**BRIEF 1**
According to the Praemium article, in what year was the outsourced administration service line (Scope+) added to the offering?
**BRIEF 2**
List every feature that the article on Praemium names as part of the "attractive economics" of the Netwealth and Hub24 businesses.

**DOCUMENT SECTION**
A growth business deserving of a Praemium

Praemium (ASX:PPS) is a growth business trading on 10x forward earnings, with EPS growing >20% for the next 3 years.
Harley Grosser

HD Capital Partners

Two of the greatest Australian business success stories of the last two decades are Netwealth (ASX:NWL) and Hub24 (ASX:HUB). These companies operate investment platforms catering to independent financial advisers and have grown from starts ups to become multi-billion dollar companies that are well owned and appreciated by the public market.

Their popularity is driven by several favourable qualities being: 1) Certainty around their long-term growth due to tailwinds from mandated super contributions, 2) flows from aligned incumbent platforms (e.g. bank owned) to independents and 3) the fact that markets (and the wealth of Australians) tend to rise over the very long term.

The businesses also possess attractive economics with sticky clients, operating leverage, high margins and healthy free cash flow. As a result, both NWL and HUB trade on lofty earnings multiples and are well owned by institutional and retail investors.

However, there is a smaller operator in the space with the same long-term tailwinds and business economics, that trades at a fraction of the multiple, despite consistently growing its market share over decades. It is either unknown to most investors or, for those that know of it, underappreciated.

That company is Praemium (ASX: PPS).

History and Business Model

Praemium was founded in 2001 to provide a full-service administration and reporting platform for investors. The software (Scope) is B2B, servicing wealth managers and stockbrokers who then provide the service to their underlying clients, often via white label. In 2018 the outsourced administration service line was added to the offering (Scope+).

Today, this business holds the dominant position in the non-custodial market (i.e. assets held directly in the name of the investor), significantly ahead of both HUB and NWL, generating $20m+ revenue per annum primarily via a fee per portfolio.

**SUPPLIED DATA**
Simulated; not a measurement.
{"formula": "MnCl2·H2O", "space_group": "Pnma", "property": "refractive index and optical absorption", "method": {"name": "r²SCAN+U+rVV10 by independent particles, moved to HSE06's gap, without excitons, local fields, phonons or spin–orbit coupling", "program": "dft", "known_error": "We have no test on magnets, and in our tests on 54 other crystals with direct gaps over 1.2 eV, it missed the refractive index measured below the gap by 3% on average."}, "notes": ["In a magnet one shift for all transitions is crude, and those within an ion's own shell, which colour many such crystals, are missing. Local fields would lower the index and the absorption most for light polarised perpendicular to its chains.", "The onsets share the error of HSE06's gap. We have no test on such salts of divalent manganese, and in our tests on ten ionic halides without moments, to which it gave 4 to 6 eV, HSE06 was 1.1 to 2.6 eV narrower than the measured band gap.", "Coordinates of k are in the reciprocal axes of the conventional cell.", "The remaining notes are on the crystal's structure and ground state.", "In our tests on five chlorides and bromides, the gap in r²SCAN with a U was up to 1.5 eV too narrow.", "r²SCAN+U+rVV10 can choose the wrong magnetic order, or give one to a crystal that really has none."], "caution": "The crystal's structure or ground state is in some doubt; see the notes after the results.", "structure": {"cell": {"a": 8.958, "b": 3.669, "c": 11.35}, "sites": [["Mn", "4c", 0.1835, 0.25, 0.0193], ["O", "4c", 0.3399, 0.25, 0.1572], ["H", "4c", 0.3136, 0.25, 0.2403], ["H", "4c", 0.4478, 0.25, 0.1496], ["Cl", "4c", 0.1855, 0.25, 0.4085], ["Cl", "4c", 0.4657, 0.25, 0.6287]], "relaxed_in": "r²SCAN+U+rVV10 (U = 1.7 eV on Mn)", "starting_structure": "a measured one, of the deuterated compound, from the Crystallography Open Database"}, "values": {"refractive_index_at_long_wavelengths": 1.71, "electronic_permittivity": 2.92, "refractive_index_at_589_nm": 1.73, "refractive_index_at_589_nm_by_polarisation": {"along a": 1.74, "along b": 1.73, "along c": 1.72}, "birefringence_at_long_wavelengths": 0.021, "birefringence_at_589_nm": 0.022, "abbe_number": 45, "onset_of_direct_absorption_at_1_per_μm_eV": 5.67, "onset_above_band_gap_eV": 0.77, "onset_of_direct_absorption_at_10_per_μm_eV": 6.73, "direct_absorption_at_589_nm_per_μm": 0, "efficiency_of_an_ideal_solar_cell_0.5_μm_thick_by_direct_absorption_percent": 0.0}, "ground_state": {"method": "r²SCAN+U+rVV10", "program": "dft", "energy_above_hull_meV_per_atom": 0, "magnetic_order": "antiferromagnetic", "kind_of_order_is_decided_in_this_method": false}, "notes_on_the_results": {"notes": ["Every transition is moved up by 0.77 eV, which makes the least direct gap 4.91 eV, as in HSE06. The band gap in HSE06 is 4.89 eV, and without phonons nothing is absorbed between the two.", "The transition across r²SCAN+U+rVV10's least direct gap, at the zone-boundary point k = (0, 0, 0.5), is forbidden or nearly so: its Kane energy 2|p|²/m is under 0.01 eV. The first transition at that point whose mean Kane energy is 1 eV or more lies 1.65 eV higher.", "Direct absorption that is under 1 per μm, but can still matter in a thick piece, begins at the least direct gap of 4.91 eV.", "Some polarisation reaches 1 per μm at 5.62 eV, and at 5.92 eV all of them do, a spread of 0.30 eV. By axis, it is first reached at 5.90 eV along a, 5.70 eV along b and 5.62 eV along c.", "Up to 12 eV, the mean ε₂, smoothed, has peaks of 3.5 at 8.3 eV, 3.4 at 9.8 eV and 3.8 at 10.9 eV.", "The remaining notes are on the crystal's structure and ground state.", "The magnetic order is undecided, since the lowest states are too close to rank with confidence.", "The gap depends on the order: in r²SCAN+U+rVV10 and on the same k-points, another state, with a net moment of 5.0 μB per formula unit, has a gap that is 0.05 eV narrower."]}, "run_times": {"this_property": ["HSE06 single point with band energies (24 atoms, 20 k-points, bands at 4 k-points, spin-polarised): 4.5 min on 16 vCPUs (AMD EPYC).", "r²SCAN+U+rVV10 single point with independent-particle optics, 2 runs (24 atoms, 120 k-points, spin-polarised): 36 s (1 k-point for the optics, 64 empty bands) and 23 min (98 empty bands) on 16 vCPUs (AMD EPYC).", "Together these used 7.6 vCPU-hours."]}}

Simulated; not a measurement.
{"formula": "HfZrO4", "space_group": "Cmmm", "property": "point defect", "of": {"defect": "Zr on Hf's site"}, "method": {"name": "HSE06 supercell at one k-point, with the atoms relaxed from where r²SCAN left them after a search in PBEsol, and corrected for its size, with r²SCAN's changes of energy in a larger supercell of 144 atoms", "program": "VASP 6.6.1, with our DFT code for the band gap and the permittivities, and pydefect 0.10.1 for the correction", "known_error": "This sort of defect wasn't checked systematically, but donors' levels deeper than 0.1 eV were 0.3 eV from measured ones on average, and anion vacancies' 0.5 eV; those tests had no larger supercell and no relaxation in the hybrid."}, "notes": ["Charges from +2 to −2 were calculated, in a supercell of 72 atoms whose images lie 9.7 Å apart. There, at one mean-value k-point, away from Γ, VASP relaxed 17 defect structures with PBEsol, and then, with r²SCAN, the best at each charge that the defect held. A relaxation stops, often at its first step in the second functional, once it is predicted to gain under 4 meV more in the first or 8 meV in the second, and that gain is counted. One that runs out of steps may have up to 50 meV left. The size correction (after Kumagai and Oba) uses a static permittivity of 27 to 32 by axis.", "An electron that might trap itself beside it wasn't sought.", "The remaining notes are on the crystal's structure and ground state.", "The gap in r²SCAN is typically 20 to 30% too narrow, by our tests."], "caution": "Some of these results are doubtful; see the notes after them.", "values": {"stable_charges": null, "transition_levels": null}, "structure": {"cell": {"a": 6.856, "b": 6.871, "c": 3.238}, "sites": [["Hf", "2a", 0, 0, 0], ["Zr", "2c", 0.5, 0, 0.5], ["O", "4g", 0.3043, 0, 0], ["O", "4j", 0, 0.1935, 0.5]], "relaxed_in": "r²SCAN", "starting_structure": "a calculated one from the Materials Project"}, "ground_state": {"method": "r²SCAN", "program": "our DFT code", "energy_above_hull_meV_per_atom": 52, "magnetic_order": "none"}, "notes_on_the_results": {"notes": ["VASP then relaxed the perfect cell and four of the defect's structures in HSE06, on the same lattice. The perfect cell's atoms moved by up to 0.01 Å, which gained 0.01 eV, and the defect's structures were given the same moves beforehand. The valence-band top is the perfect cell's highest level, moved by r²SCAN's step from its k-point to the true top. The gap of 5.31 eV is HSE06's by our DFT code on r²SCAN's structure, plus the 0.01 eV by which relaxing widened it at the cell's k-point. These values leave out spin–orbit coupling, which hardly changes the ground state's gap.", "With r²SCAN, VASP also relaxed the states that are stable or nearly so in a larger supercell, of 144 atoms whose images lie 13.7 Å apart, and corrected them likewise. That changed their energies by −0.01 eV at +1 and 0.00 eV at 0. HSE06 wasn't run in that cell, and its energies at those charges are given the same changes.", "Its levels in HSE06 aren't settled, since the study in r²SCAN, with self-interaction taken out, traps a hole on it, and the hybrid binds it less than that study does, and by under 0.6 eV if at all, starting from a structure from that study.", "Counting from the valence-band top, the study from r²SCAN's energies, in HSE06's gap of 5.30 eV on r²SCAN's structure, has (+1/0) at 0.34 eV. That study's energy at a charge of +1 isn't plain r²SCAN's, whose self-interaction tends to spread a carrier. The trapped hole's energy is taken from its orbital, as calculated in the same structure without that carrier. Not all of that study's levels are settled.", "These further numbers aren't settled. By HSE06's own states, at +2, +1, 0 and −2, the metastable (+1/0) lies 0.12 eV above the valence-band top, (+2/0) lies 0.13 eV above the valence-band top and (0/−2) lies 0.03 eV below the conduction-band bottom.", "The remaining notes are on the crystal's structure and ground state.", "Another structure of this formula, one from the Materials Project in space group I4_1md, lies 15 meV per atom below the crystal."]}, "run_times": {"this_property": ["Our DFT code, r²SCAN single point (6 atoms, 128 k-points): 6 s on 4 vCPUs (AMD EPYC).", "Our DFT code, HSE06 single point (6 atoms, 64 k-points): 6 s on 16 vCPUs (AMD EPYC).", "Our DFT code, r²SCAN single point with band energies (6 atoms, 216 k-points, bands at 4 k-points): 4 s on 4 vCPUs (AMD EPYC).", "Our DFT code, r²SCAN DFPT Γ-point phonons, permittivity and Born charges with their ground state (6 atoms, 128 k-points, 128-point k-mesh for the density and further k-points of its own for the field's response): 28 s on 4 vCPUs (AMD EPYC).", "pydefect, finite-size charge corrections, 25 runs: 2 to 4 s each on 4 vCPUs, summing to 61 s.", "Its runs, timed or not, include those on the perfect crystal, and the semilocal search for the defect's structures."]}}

**EXPECTED OUTPUT 1**
2018

**EXPECTED OUTPUT 2**
- Sticky clients
- Operating leverage
- High margins
- Healthy free cash flow